2004:0629 - NEWCASTLE SOUTH, NEWCASTLE LYONS, Dublin

NMI Burial Excavation Records

County: Dublin Site name: NEWCASTLE SOUTH, NEWCASTLE LYONS

Sites and Monuments Record No.: SMR 20:3(07) Licence number: 04E1426

Author: Christine Baker, Margaret Gowen & Co. Ltd, 27 Merrion Square, Dublin 2.

Site type: Medieval

ITM: E 698183m, N 728895m

Latitude, Longitude (decimal degrees): 53.301238, -6.527001

Testing was undertaken in order to establish the veracity of the results of a geophysical survey carried out by Joanna Leigh of Margaret Gowen & Co. Ltd in October 2004 (licence 04R130) that identified a series of potential archaeological features in the form of linear anomalies, which were interpreted as forming field divisions and agricultural activity. A tower-house is located c. 20m south of the area of the geophysical anomalies. A topographical survey undertaken by Liam Murphy in the area surrounding the tower-house and within the proposed road corridor indicated a platform to the rear of the tower-house and field or plot divisions in the form of possible walls or ditches.

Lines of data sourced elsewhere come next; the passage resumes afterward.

Simulation summary

Task: estimate the DFT (LDA) result for Pb5C4Ge (space group R3m) (at 6 GPa).
Answer: change in volume -6.147 %

Q: What does DFT-PBE give for tetragonal Ba2O6RuTi (space group P4/mmm) (at 2 GPa)?
A: The change in volume is -1.187 %.

Task: estimate the DFT-PBEsol result for aphthitalite (K1.5Na0.5SO4) (at 5 GPa).
Answer: change in volume -10.14 %

Q: What does DFT-PBE give for rhombohedral La2S6W (space group R-3) (at 3 GPa)?
A: The change in volume is -4.949 %.

Task: estimate the r2SCAN+D3(BJ) result for trigonal ordered ZrSnS3.5Se0.5 (space group P3m1) (at 0.5 GPa).
Answer: change in volume -1.658 %

Q: What does DFT-r2SCAN give for hexagonal Al3C6Zr4 (space group P6_3/mmc) (at 2.5 GPa)?
A: The change in volume is -1.161 %.

Q: What does DFT-PBEsol give for tetragonal LaLiMo2O8 (space group I-4) (at 2 GPa)?
A: The change in volume is -2.725 %.

Q: What does PBE+D3(BJ) give for TaSe2 (space group P63/mmc) (at 1 GPa)?
A: The change in volume is -2.171 %.

Q: What does PBE+D3(BJ) give for MoPBr (space group P-6m2) (at 6 GPa)?
A: The change in volume is -6.585 %.

Q: What does DFT-PBEsol give for trigonal Hf2MoN4Zr (space group P3m1) (at 5 GPa)?
A: The change in volume is -1.784 %.

Task: estimate the DFT-PBEsol result for tetragonal NbO5W (space group I4mm) (at 6 GPa).
Answer: change in volume -4.159 %

Q: What does DFT-PBE give for chalcopyrite CuGaSe2 (space group I-42d) (at 2 GPa)?
A: The change in volume is -3.077 %.

Q: What does DFT-PBEsol give for HfNb3N4 (space group R-3m) (at 4 GPa)?
A: The change in volume is -1.209 %.

Q: What does DFT-PBE give for trigonal ordered Sn0.25Ge0.5Si0.25O2 (space group P3) (at 10 GPa)?
A: The change in volume is -16.35 %.

Task: estimate the DFT-PBEsol result for tetragonal ordered Hf0.5Zr0.5Se2 (space group I-4m2) (at 3 GPa).
Answer: change in volume -6.775 %

Q: What does DFT-PBEsol give for tetragonal HfO4Sn (space group P-4m2) (at 5 GPa)?
A: The change in volume is -2.628 %.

Twelve features of archaeological significance and several drainage pipes were identified during the test excavation. Several anomalies which had been interpreted as structural on the geophysical survey were in fact the result of the insertion of drainage or land improvement. Activity on the site can be categorised according to three distinct phases.

Phase I: medieval activity
Five features were identified as medieval. F4 was a ditch, which produced at least four sherds of medieval pottery. It had been heavily disturbed by the insertion of a modern ceramic pipe. F5, located c. 15m to the east, appears to be a deposit of undisturbed medieval origin. It measured c. 8m east-west by c. 2m and produced several sherds of medieval pottery. Ditch F12 was highly disturbed and possibly backfilled; however, the retrieval of medieval pottery indicated a medieval origin. F7 was a metalled surface c. 1.9m in width and aligned east-west. A single sherd of medieval pottery was associated with it. It was overlain by a cobbled surface datable to the post-medieval period, indicating continuity of use. F11 may represent a ditch or wall footing. The upper layer of backfill produced post-medieval evidence, but the substantial nature of the stones may represent the reuse of an earlier feature.

Phase II: post-medieval activity
The majority of the remainder of the features can be assigned to this period, the pottery evidence indicating a 17th-19th-century date range. They comprise an occupation layer defined by a stone drain, a probable pit, a cobbled surface and associated drains.

Phase III: modern activity
Associated with extensive drainage, including stone-filled, ceramic and plastic pipe drains, this activity extends throughout every trench excavated.

A preliminary spatial analysis indicates the continuity of use or reuse of several medieval features into the 18th and 19th centuries of what the evidence suggests was a primarily agrarian landscape.